• **Exercise text**
>>>>

Distant Terrain, Models, Desert Map Timelapse

16.10.2019 - 20:52
Distant Terrain

For quite some time I wanted to make a desert map, but my editor only had support for ocean at the edges. I could have made a desert island, but when I think of deserts I don't really think of islands. So instead I added a new feature to my map editor - distant terrain - terrain that starts at the edges of the playable map and goes into the distance until it disappears in the fog and the sky.
I started with a simple flat colored terrain. But flat terrain is way too boring so I added hills to it next. I added a window to the editor for the distant terrain settings. It is possible to set the distance for both flat and hilly terrain and only for the hills the elevation, the number of subdivisions and the distance where the hills start are also customizable.

Far Plane Distance and Shadows

When I was working with the distant terrain I realized that my hardcoded far plane distance wouldn't really work for it, so I had to change the code to add support for a variable far plane distance and added a setting for it in the editor. Changing the far plane distance also alters the sky quad accordingly. In addition to this I was using the far plane distance as the distance for the largest shadow cascade, but when increasing the distance everything outside of that distance was rendered in shadow or had very blurry shadows when increasing the size of the largest shadow cascade with the far place distance. The fix for this was very simple, just keep the size of the largest shadow cascade constant and render everything outside of it without shadows (it will be very far in the distance so it is hardly noticable that there are no shadows). I have no idea why I had everything outside in shadow before, probably to see where the shadow cascade ends, but it makes so much more sense to have everything outside in sunlight. I actually decreased the size of the largest shadow cascade a bit, so the shadows in the distance are a little bit more detailed.

Better Hills

The hills were looking a bit boring still so I added more details. First I added a random devation in the x and z direction so not all peaks are on an exact grid. The probability of a grid position to be a hill is now greater the further in the distance a hill is, the terrain in general has a slight elevation increase towards the distance and hills further back are a little bit taller than ones closer to the playable map. This makes the hills look a lot more interesting than just random elevations. Additionally, if the hills look a bit weird, just press the create button again and they are going to look different and hopefully better.

<<<<

Check each statement against the text on distant terrain, answering yes if it agrees and no if it does not, and quote the deciding words exactly for each. 1. Before the new feature was added, ocean was the only thing the editor supported at the edges. 2. The size of the largest shadow cascade was increased a bit. 3. Hills further back are slightly lower than those nearer the playable map.

• **Raw data**
>>>>

Computed values

HSE12s predicts that PtAu3 (Pm-3m) (on the lattice of PtPd3) has a density of states within about 0.2 eV of the Fermi level of 0.277 states/eV per atom and a mean Fermi velocity of 10.97 10⁵ m/s. PBE0 gives Al2GaInP4 (Cm) (ε_biax = -4.5% in the (001) plane) a calculated smallest direct gap of 2.863 eV. r²SCAN+D3(BJ)-ATM gives NbFr2SeCl5 (I4mm) (remark: doubtful: it includes the strain energy of another functional's geometry) an energy of formation of -1.85 eV per atom. r2SCAN gives Cs3RbNi2O4 (Amm2) (remark: doubtful) a hole mass (harmonic mean over directions) of 2.239 m_e. r2SCAN predicts that Hg4MgS5 (I-4m2) has a hole mass (harmonic mean over directions) of 0.171 m_e. r2SCAN gives TaTiN2 (Pmmn) a resistivity at 300 K of 30.9 μΩ cm. r2SCAN gives In3AlSb4 (R3m) a volume of 33.7 Å³ per atom. PBEsol predicts that TiFe (Cmmm) (on the lattice of MnFe) has a density of states within about 0.2 eV of the Fermi level of 1.244 states/eV per atom, a spin polarisation near the Fermi level of -20.62 % and a largest spin moment on one atom of 0.709 μB. HSE06 gives infinite-layer CuCaO2 (-1.5% [110] uniaxial strain) a density of states within about 0.2 eV of the Fermi level of 0.138 states/eV per atom, an energy relative to the unstrained cell of 2.850 meV/atom and a uniaxial stress, positive in tension of -5.202 GPa. LDA predicts that AgI3 (R-3m) has an energy of formation of -0.44 eV per atom. MACE-MPA-0 (machine-learned potential) predicts that AlCoRu (Cmcm) has an energy of formation of -0.21 eV per atom. OFR2 predicts that NbWV2Ge2 (P4mm) has an energy of formation of -0.22 eV per atom.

<<<<

• **Answer space**
1. Yes: "my editor only had support for ocean at the edges"
2. No: "I actually decreased the size of the largest shadow cascade a bit"
3. No: "hills further back are a little bit taller than ones closer to the playable map"